My guess is, the kid who wrote this inspiring essay is now a rocket scientist at the Kennedy Space Center or a Congressman from Georgia.
To all my golfing buddies…..here is an opportunity to see The Masters!
Men, After years of trying, a friend of mine got two tickets to the Masters in 2017. He has a great place to stay in walking distance of the course. He did not realize until last week that it is the same weekend as his wedding, so he can’t go. If you are interested and want to go instead of him, it’s at Cross Point Church in Nashville, TN, April 8, 2017 at 7 PM. Her name is Betty Sue. She will be the one in the white dress.

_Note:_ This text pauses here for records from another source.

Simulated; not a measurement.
{"series": "On bare rutile TiO₂(110), one Ti atom takes one CH₃COO after another", "what_changes": "their number", "about": "These values are gathered from the members' own records, and the series may have further members that aren't given here. A pair of members is compared in the methods that have both. The methods disagree on it if two put it in opposite orders, each by more than any stated margin, and it's otherwise too close to tell if one is within that margin. Signs are counted likewise. A percentage is null where the mean size is within the margin. Agreement between methods doesn't show that they're right.", "quantities": [{"quantity": "the energy to take up the last ligand from its acid, in eV", "methods_and_checks": ["A model of a step in thermal atomic layer etching. Materials and reagents are varied systematically, so this pair needn't be a known or workable etch. Each value is the energy of its equation's right side less the left, so a large positive one is a very unfavourable step. What isn't in square brackets is a gas. Each gas is the one written molecule, though some would condense or form dimers, as those of Al and Ga do strongly. Plane-wave PAW DFT, with no zero-point terms. Learned potentials proposed the structures, r²SCAN+rVV10 converged them, and any other method is a single point on those. RPBE has no dispersion term, so can put a state that dispersion binds, as it does a large adsorbed molecule, far too high. This sort missed our check against whether acetylacetone etches oxide powders continuously, a little or not at all, which tests only an order. Over 9 cases, the energy of an atom's whole removal from one flat face in r²SCAN+rVV10 put 7 of 20 like pairs (35%) in the measured order, where the mark was 75% and chance gives 50%. So these energies alone don't tell which oxides an acid etches. No other acid was tested. Split afterwards, 4 of 6 pairs of one valence were right, but only 3 of the other 14. The likely reason is that these energies lack the entropy of the gas that is used up, and so favour a metal that takes more ligands. With two or more ligands on the atom, one search alone can miss a far lower form. On matching slabs of Hf and Zr compounds, its summed uptakes agreed within about 0.2 eV for one ligand, but with more they differed by 0.6 to 1.5 eV in 10 of 38 pairs. With a deeper search on both, 10 of 64 pairs still differed by 0.5 to 3.0 eV."], "members": [{"member": "1", "note": "[surface] + CH₃COOH → [Ti with 1 CH₃COO, 1 H]. Its own record lists a doubt.", "r²SCAN+rVV10": -2.29, "HSE06-D3(BJ)": -2.24, "rev-vdW-DF2": -1.96, "RPBE": -0.83, "ωB97M-V": -2.32}, {"member": "2", "note": "[Ti with 1 CH₃COO, 1 H] + CH₃COOH → [Ti with 2 CH₃COO, 2 H]. By a learned potential, the surface with 2 CH₃COO on its Ti atom and 2 H on its O atoms is metastable by about 1.2 eV. Its own record lists a doubt.", "r²SCAN+rVV10": -0.87, "HSE06-D3(BJ)": -0.71, "rev-vdW-DF2": -0.66, "RPBE": 0.42, "ωB97M-V": -0.86}, {"member": "3", "note": "[Ti with 2 CH₃COO, 2 H] + CH₃COOH → [Ti with 3 CH₃COO, 3 H]. With 3 CH₃COO, the Ti atom has moved 2.2 Å from its site, and is already partly removed. By a learned potential, the surface with 2 CH₃COO on its Ti atom and 2 H on its O atoms is metastable by about 1.2 eV. Its own record lists a doubt.", "r²SCAN+rVV10": -0.72, "HSE06-D3(BJ)": -0.69, "rev-vdW-DF2": -0.6, "RPBE": 0.02, "ωB97M-V": -0.64}, {"member": "4", "note": "[Ti with 3 CH₃COO, 3 H] + CH₃COOH → [Ti with 4 CH₃COO, 4 H]. With 3 CH₃COO, the Ti atom has moved 2.2 Å from its site, and is already partly removed. With 4 CH₃COO, the Ti atom has moved 4.2 Å from its site, and is already partly removed. By a learned potential, the surface with 4 CH₃COO on its Ti atom and 4 H on its O atoms is metastable by about 0.9 eV. Its own record lists a doubt.", "r²SCAN+rVV10": -0.87, "HSE06-D3(BJ)": -0.71, "rev-vdW-DF2": -0.6, "RPBE": 0.33, "ωB97M-V": -0.99}], "agreement": {"margin": 0.03, "all methods but RPBE": {"on_each_member's_sign": {"agree": 4, "disagree": 0}, "on_each_pair's_order": {"agree": 3, "disagree": 1, "too_close_to_tell": 2}}, "all methods": {"on_each_member's_sign": {"agree": 1, "disagree": 2, "too_close_to_tell": 1}, "on_each_pair's_order": {"agree": 3, "disagree": 3}}, "HSE06-D3(BJ) against r²SCAN+rVV10": {"on_each_member's_sign": {"agree": 4, "disagree": 0}, "on_each_pair's_order": {"agree": 3, "disagree": 0, "too_close_to_tell": 3}, "mean_difference": 0.1, "mean_absolute_difference_as_percent_of_the_mean_size": 8.4, "mean_absolute_difference_in_changes_between_members_as_percent_of_their_mean_size": 10.6}, "rev-vdW-DF2 against r²SCAN+rVV10": {"on_each_member's_sign": {"agree": 4, "disagree": 0}, "on_each_pair's_order": {"agree": 4, "disagree": 0, "too_close_to_tell": 2}, "mean_difference": 0.233, "mean_absolute_difference_as_percent_of_the_mean_size": 19.6, "mean_absolute_difference_in_changes_between_members_as_percent_of_their_mean_size": 14.6}, "ωB97M-V against r²SCAN+rVV10": {"on_each_member's_sign": {"agree": 4, "disagree": 0}, "on_each_pair's_order": {"agree": 5, "disagree": 0, "too_close_to_tell": 1}, "mean_difference": -0.015, "mean_absolute_difference_as_percent_of_the_mean_size": 5.1, "mean_absolute_difference_in_changes_between_members_as_percent_of_their_mean_size": 13.6}, "RPBE against r²SCAN+rVV10": {"on_each_member's_sign": {"agree": 1, "disagree": 2, "too_close_to_tell": 1}, "on_each_pair's_order": {"agree": 3, "disagree": 2, "too_close_to_tell": 1}, "mean_difference": 1.17, "mean_absolute_difference_as_percent_of_the_mean_size": 98.7, "mean_absolute_difference_in_changes_between_members_as_percent_of_their_mean_size": 47.8}}}]}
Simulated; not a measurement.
{"material": "amorphous Ge₂₂Sb₁₀Se₃₉Te₂₉", "nominal_atomic_percent": {"Ge": 22.0, "Sb": 10.0, "Se": 39.0, "Te": 29.0}, "how_its_cells_were_made": "A learned potential (a NEP) cooled 6 melts of about 100 atoms (starting temperature 1200 K) at 0.7 K/ps, under 0.3 GPa, and another, PET-MAD, annealed them. VASP, in r²SCAN+rVV10 without spin, then relaxed each glass's atoms and volume at 0 K. The melts were cooled under a load, which was chosen to bring six trial glasses near their measured densities. So fast a quench leaves more disorder than a real glass has, and the composition may really crystallise or unmix.", "cells": 6, "density": {"method": "The volume that VASP's r²SCAN+rVV10 gave after the learned potential's quench.", "known_error": "It was about 4% under the measured density in 32 chalcogenide glasses and films.", "g_per_cm3": 4.89}, "thermal_conductivity": {"method": "Calculated by the harmonic theory of Allen and Feldman, in r²SCAN+rVV10 without spin, by our plane-wave PAW DFT code. That relaxed each cell's atoms again at its volume, to 0.003 eV/Å, and found its force constants by perturbation theory, at 300 eV and Γ. They were interpolated to 4×4×4 wavevectors, with the long-ranged forces of the Born charges. A mode's diffusivity sums its couplings to the others by the heat flux, and we gave that sum's delta function a Gaussian's standard deviation of 0.33 to 0.34 meV, which is four spacings of the lower half of the modes. The modes have Bose–Einstein statistics, and the structure is frozen at every temperature. Anharmonicity, the long free paths of sound waves, any electrons' heat and a film's interfaces are left out.", "known_error": "It usually reads low, and it failed its check on changes. For about 35 chalcogenide glasses and films at room temperature, it gave a median of about 0.75 of the measured value, and 0.6 to 1.15 for eight in ten. Most bulk selenides read about 0.7, as did Ge₂Sb₂Te₅, the best-measured film, while one laboratory's films and two Te-rich glasses mostly read high. It followed the changes among bulk Ge–Ga–Se glasses, but among like tellurides it did worse than assuming none. Other temperatures are unchecked, and many such glasses soften or crystallise below 600 K.", "numerical_tests": "In tests on about ten chalcogenide cells, another k-point moved the value at 300 K by up to 4%, and the recommended 500 eV by about 1% at most. Leaving out the Born charges' forces lowered it by 2 to 6%. VASP's force constants, with our own sum, gave 7% more in one cell. Twice the atoms moved GeSe₂'s by −1 ± 3%.", "at_300_k_w_per_m_k": 0.132, "its_standard_error_over_the_cells": 0.003, "by_cell_at_300_k_w_per_m_k": {"1": 0.139, "2": 0.137, "3": 0.13, "4": 0.12, "5": 0.134, "6": 0.131}, "thermal_diffusivity_at_300_k_mm2_per_s": 0.108, "by_temperature_w_per_m_k": {"100 K": 0.122, "150 K": 0.128, "200 K": 0.13, "250 K": 0.131, "300 K": 0.132, "400 K": 0.133, "500 K": 0.133, "600 K": 0.133}}, "minimum_thermal_conductivity": {"method": "Cahill and Pohl's formula, for comparison, with the speeds of sound from Voigt's averages of VASP's r²SCAN+rVV10 elastic constants. For those a learned potential proposed how the ions follow a strain.", "known_error": "It reads high. For about 35 chalcogenides, the value at 300 K was a median 1.3 times the measured one, and 1.1 to 2.1 for eight in ten. Such cells' Young's moduli average about 14% under the measured ones, so the speeds are probably a little low.", "longitudinal_and_transverse_speeds_km_per_s": [2.19, 1.16], "at_300_k_w_per_m_k": 0.24, "at_high_temperature_w_per_m_k": 0.25}, "thermodynamics": {"method": "Our harmonic sums over the same r²SCAN+rVV10 modes of our DFT code, at constant volume.", "known_error": "They weren't checked against measurements. They leave out anharmonicity, expansion, the glass transition and the configurational entropy.", "heat_capacity_j_per_g_k": {"100 K": 0.192, "150 K": 0.222, "200 K": 0.237, "250 K": 0.245, "300 K": 0.249, "400 K": 0.254, "500 K": 0.256, "600 K": 0.257}, "vibrational_entropy_at_300_k_j_per_k_and_mole_of_atoms": 44.1, "zero_point_energy_mev_per_atom": 23.8}, "vibrations": {"method": "Our sums over the same harmonic r²SCAN+rVV10 modes and Allen–Feldman diffusivities of our DFT code, with the cells pooled. A participation ratio is 1 where all atoms share a mode's energy equally.", "known_error": "They weren't checked against measurements. In four cells of various glasses, VASP's wavenumbers agreed within about 5 cm⁻¹ (root mean square). So small a cell describes the lowest band poorly, and overstates a localised mode's participation ratio.", "columns": ["per cent of the modes", "their mean diffusivity in mm²/s", "per cent of the conductivity at 300 K", "their mean participation ratio at Γ", "per cent of the infrared intensity at Γ, by the Born charges of every cell"], "by_wavenumber_per_cm": {"0 to 20": [3.0, 0.466, 13.5, 0.37, 0.3], "20 to 40": [10.0, 0.269, 26.0, 0.44, 1.8], "40 to 60": [12.4, 0.186, 22.2, 0.44, 3.4], "60 to 80": [13.2, 0.136, 17.1, 0.44, 5.0], "80 to 100": [10.8, 0.096, 9.9, 0.39, 5.9], "100 to 120": [7.0, 0.058, 3.9, 0.26, 6.4], "120 to 140": [4.2, 0.034, 1.3, 0.17, 6.0], "140 to 160": [4.9, 0.021, 1.0, 0.12, 6.3], "160 to 180": [5.6, 0.02, 1.0, 0.1, 8.3], "180 to 200": [5.4, 0.016, 0.8, 0.1, 7.8], "200 to 220": [5.2, 0.016, 0.7, 0.09, 8.3], "220 to 240": [3.7, 0.011, 0.4, 0.06, 7.7], "240 to 260": [4.2, 0.026, 0.9, 0.1, 14.5], "260 to 280": [4.2, 0.018, 0.6, 0.09, 7.5], "280 to 300": [4.5, 0.019, 0.7, 0.09, 8.6], "300 to 320": [1.5, 0.009, 0.1, 0.06, 2.2]}}, "dielectric_response": {"method": "Perturbation theory in r²SCAN+rVV10 by our DFT code, on one shifted k-point, with the ions' part from the harmonic modes at Γ. One soft mode can dominate that part in a cell, so these are medians over every cell.", "known_error": "These weren't checked against measurements, and defect levels in a quenched cell's gap can inflate them. In 99 chalcogenide cells the electronic constant was a median 6% above that of a method in VASP, and the static one 9%. In every cell, the program warned that the k-points may be too few for this response.", "electronic_dielectric_constant": 10.2, "static_dielectric_constant": 17.4, "mean_born_charges_e": {"Ge": 2.41, "Sb": 2.87, "Se": -1.55, "Te": -0.7}}, "run_times": ["r²SCAN+rVV10 relaxation, perturbation theory with a field and Allen–Feldman sums in our DFT code, 6 runs (100 atoms): 1,170 to 3,152 s each on 16 vCPUs (AMD EPYC)."]}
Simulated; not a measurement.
{"material": "amorphous SiO₂/largely crystalline HfO₂ with an oxide layer of 75% Y and 25% Ti", "family": "dipole layers between amorphous silica and largely crystalline hafnia", "design": {"dopant": "Ti", "codopant": "Y", "share": 75}, "added_cations_1e14_per_cm2": {"Ti": 1.81, "Y": 5.44}, "method": "Learned potentials made this structure. NEP89 quenched the two films, and PET-MAD relaxed them, and then, with every mass set to 25 u, melted the middle of the stack at 5000 K, held it at 3200 K for 4.5 ps, cooled it to 1400 K in 9 ps and then to 100 K, and relaxed it. r²SCAN in our DFT code at 500 eV (PAW, Γ point, dipole correction) then relaxed it for up to 12 steps, towards 0.12 eV/Å. Atoms tagged 0 stayed where the potentials put them, and those tagged 2 moved as one body. The undoped stacks' and crystalline oxides' values were calculated beforehand in our DFT code, with the same PAW files. A threshold shift is the vacuum step of a blank, which is the same stack with a layer of HfO₂, less this stack's.", "check_against_measurements": {"summary": "This method missed its check against measured shifts twice. At first, against the stack with no layer, only three of La, Al, Y, Mg and Sc had the right sign, where four were asked. The blank was brought in after that, and Ti, Ta, Sr and three lanthanides were tried, the last with Y standing in for them in the melt. Differences between layers were then 0.32 V off (root mean square), where 0.25 was allowed and predicting no change gives 0.44. Against the blank, ten of the 11 shifts were too negative, and two of the three measured as positive weren't reproduced. The most negative shift was about twice the largest reported for it, and for the four new elements with negative measured shifts, differences were no better than predicting none. So the check supports a large change's direction, and not its size. Most measured doses are unknown, and two values are inferred from abstracts. The other elements, and the gap, thickness and energy, are unchecked.", "properties": {"threshold shift": {"bar": "missed, with differences between layers 0.32 V off, where 0.25 was allowed and predicting no change gives 0.44, and two of three measured positive shifts not reproduced", "least_change_taken_as_resolved": "0.75 V"}}}, "limits": "There is no silicon channel, gate metal or fixed charge, and the layer was put at the interface by hand. The potentials have no explicit long-range electrostatics. PET-MAD's energies favour large dipoles more than r²SCAN's do, so it probably exaggerates differences between layers. The slab's free faces can set its gap. The melt's height is fixed by an assumed volume for each oxide, which the added thickness mostly repeats.", "zero_of_the_shifts": "The blank only adds HfO₂ to HfO₂, which should shift nothing, yet its vacuum step lies 0.26 ± 0.05 V from that of the stack with no layer, for an unknown cause. So the zero of these shifts is unsure by about that much, and those from the blank were mostly more negative than the measured ones. This layer's mean shift is negative from the blank and positive from the stack with no layer, so the calculation doesn't show which way it moves a threshold.", "cells": 128, "threshold_shift_V": {"mean": -0.217, "standard_error": 0.07}, "added_thickness_angstrom": {"mean": 2.559, "standard_error": 0.022}, "slab_gap_r2SCAN_plus_HSE06_opening_eV": {"mean": 4.658, "standard_error": 0.041}, "energy_per_cation_from_crystalline_oxide_eV": {"mean": -0.055, "standard_error": 0.031}, "single_cells_shifts_V": [1.14, 0.18, 0.45, -1.3, -1.03, 0.99, -0.25, -0.51, -0.27, -0.64, -0.36, -0.52, 0.81, -1.46, 0.57, -0.52, -0.45, -1.19, 0.86, 0.99, -0.51, -0.2, 0.06, -0.12, -1.12, 0.2, -1.8, -0.2, -1.51, -1.03, 0.88, -0.9, -0.96, 0.9, 0.22, -1.74, -0.1, -0.86, 0.15, -0.53, 0.15, 0.64, -1.03, -0.49, -1.54, 0.05, 1.28, -1.58, 0.05, 0.05, 0.89, -0.01, 0.07, 0.4, 0.6, -0.61, -0.28, -1.32, 0.11, -1.08, -1.31, 0.14, -0.24, -0.47, -1.66, -0.32, 0.49, -0.22, -0.22, 1.28, 0.37, 0.62, 1.37, 0.83, -2.39, -0.46, -0.21, 0.96, -0.72, 0.35, -1.22, -0.19, -0.57, -0.84, -0.04, -0.03, -1.34, 0.41, 0.46, -0.71, -1.15, 0.08, -0.46, -0.26, -0.23, -0.77, -0.48, -0.18, -0.14, 0.15, 0.35, -0.55, 0.05, -0.55, 0.61, -0.28, -0.18, -0.67, -1.24, -0.2, -0.27, -0.71, -0.49, 0.88, 0.73, -2.02, 0.04, 0.66, 1.16, -0.71, -0.31, 0.9, 0.69, -0.67, -0.78, -1.26, 1.33, 0.32], "report": "Means over 128 cells, each ± its standard error. Learned potentials melted, quenched and relaxed them, and r²SCAN relaxed their middles further.\nThreshold shift from the blank: −0.22 ± 0.07 V. Single cells scatter by 0.79 V, with quartiles of −0.71, −0.22 and +0.35 V.\nThat is a dipole of −0.08 ± 0.03 D for each added cation, counted positive where the hafnia's side is positive.\nFrom the stack with no layer, the shift would be +0.05 ± 0.07 V. The check against measurements didn't settle which zero is better. The two zeros give opposite signs here.\nFormal ionic charges on the same atoms, with no electronic screening, would give −0.18 ± 0.32 V from the blank.\nIn 4 of the cells, HSE06 at fixed atoms moves the shift by +0.01 ± 0.01 V. That isn't included.\nMeasured with Ti alone, in other stacks: about +0.25 V for 1 nm of its oxide (Maeng et al., Applied Physics Letters 96, 082905, 2010).\nMeasured with Y alone, in other stacks: −0.14 V for 0.1 nm of its oxide, and −0.22 V for 0.7 nm (Zheng et al., IEEE Transactions on Electron Devices, 2022).\nTi: effective coordination number 4.2, with Ti–O bonds of 1.86 Å. Of its oxygens, 31% also bind Si and 51% Hf. Its depths have a standard deviation of 1.7 Å.\nY: effective coordination number 5.2, with Y–O bonds of 2.26 Å. Of its oxygens, 41% also bind Si and 57% Hf. Its depths have a standard deviation of 1.9 Å.\nAgainst the stack with no layer, Si–O–Si bridges change by −2.2 ± 0.2 a cell, and oxygens on just one Si by +4.6 ± 0.4. Against the blank, whose HfO₂ itself opens about two bridges, they change by −0.2 ± 0.2 and +0.5 ± 0.4.\nThickness added to the stack with no layer: +2.56 ± 0.02 Å. The melt was held 2.63 Å taller, by an assumed 36.2 Å³ for each added cation with its oxygen, so this thickness mostly repeats an input.\nGap of the whole slab: 4.66 ± 0.04 eV, against 5.09 in the blank. It is r²SCAN's mean of 3.36 eV, plus the 1.30 eV that HSE06 adds in 4 of the cells.\nIn r²SCAN the highest filled state lies 95% on O, with 26% in the two unmelted outer layers. In r²SCAN the lowest empty state lies 67% on Ti, 24% on O, 7% on Hf, with 7% in the two unmelted outer layers. A state's shares are as our DFT code divides it among the atoms, and another division would give other shares.\nEnergy to take in a cation from TiO₂ (space group 136, relaxed in r²SCAN in VASP) and Y₂O₃ (space group 206, relaxed in r²SCAN in VASP): −0.06 ± 0.03 eV. It includes what the fast quench leaves in the glass.\nr²SCAN's root mean square force on the melted atoms was 0.17 eV/Å before it relaxed them. The largest force left in a cell has a median of 0.10 eV/Å, and is at most 1.33.", "run_times": ["melt and quench of 2 cells with the learned potential PET-MAD, 64 runs (165 atoms): 2,120 to 9,281 s each on 4 vCPUs (AMD EPYC, Intel Xeon).", "r²SCAN relaxation in our DFT code, 128 runs (165 atoms): 113 to 1,138 s each on 16 vCPUs (AMD EPYC, Intel Xeon).", "HSE06 single point in our DFT code, 4 runs (165 atoms): 720 to 931 s each on 16 vCPUs (Intel Xeon)."]}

• My diminutive aunt Flora, just four feet, nine inches tall, accepted an offer to visit a health club for a free session. After being greeted heartily, she was shown where she could change and told an instructor would soon be with her.
Having changed her clothes, Aunt Flora went back to the exercise area. Along one wall she noticed a silver bar that was not in use, and decided to try her hand at chin-ups while she waited. She jumped up, barely reaching the bar, and managed to strain through two chin-ups before the instructor came to her side.
Smiling politely, the instructor said, “If you want to let go of the coat rack and follow me, I’ll be glad to help you get started.”
• My husband was bending over to tie my three-year-old’s shoes. That’s when I noticed my son, Ben, staring at my husband’s head.
He gently touched the slightly thinning spot of hair and said in a concerned voice, “Daddy, you have a hole in your head. Does it hurt?”
After a pause, I heard my husband’s murmured reply: “Not physically.”
• To celebrate his 40th birthday, my boss, who is battling middle-age spread, bought a new convertible sports car. As a finishing touch, he put on a vanity plate with the inscription “18 Again.” The wind was let out of his sails, however, when a salesman entered our office the following week.
“Hey,” he called out, “who owns the car with the plate ‘I ate again’?”
• Now that I’m over 40, younger teammates have begun to tease me about my declining abilities as a softball player. During one game, I was playing third base when a batter ripped a shot over my head. I leapt as high as I could, but the ball tipped off the end of my glove and fell safely for a hit.
At the end of the inning, I was heading for the dugout when our left fielder caught up with me. “That much!” he called, holding his thumb and forefinger a couple of inches apart.
“I know,” I replied. “I almost had it.”
“No,” he said. “I mean that’s how far you got off the ground.”
• My husband and I, married 13 years, were dressing for a party. I’d spent all day getting a haircut and permanent, then as we were leaving, we met in the hall and he said nothing. I complained that he had not even noticed my hair. “You used to pay attention to every little thing, and now you don’t notice anything! You take me for granted!”
My husband stood there rubbing his face as he let me rant and rave. Then it hit me: He’d shaved off his six-month-old beard.
• After a shopping expedition, my friend Gina and I stopped in a local bar for a drink. We hadn’t been seated long when she leaned over and said that four young men at the next table were watching us. Since we’re both thirty-something, married with children, we found the situation flattering. We sat a little straighter and tried to look slimmer and younger.
In a few minutes, one of the men got up and came toward our table. “Excuse me,” he said. Then he reached over our heads to turn up the volume on the televised ball game.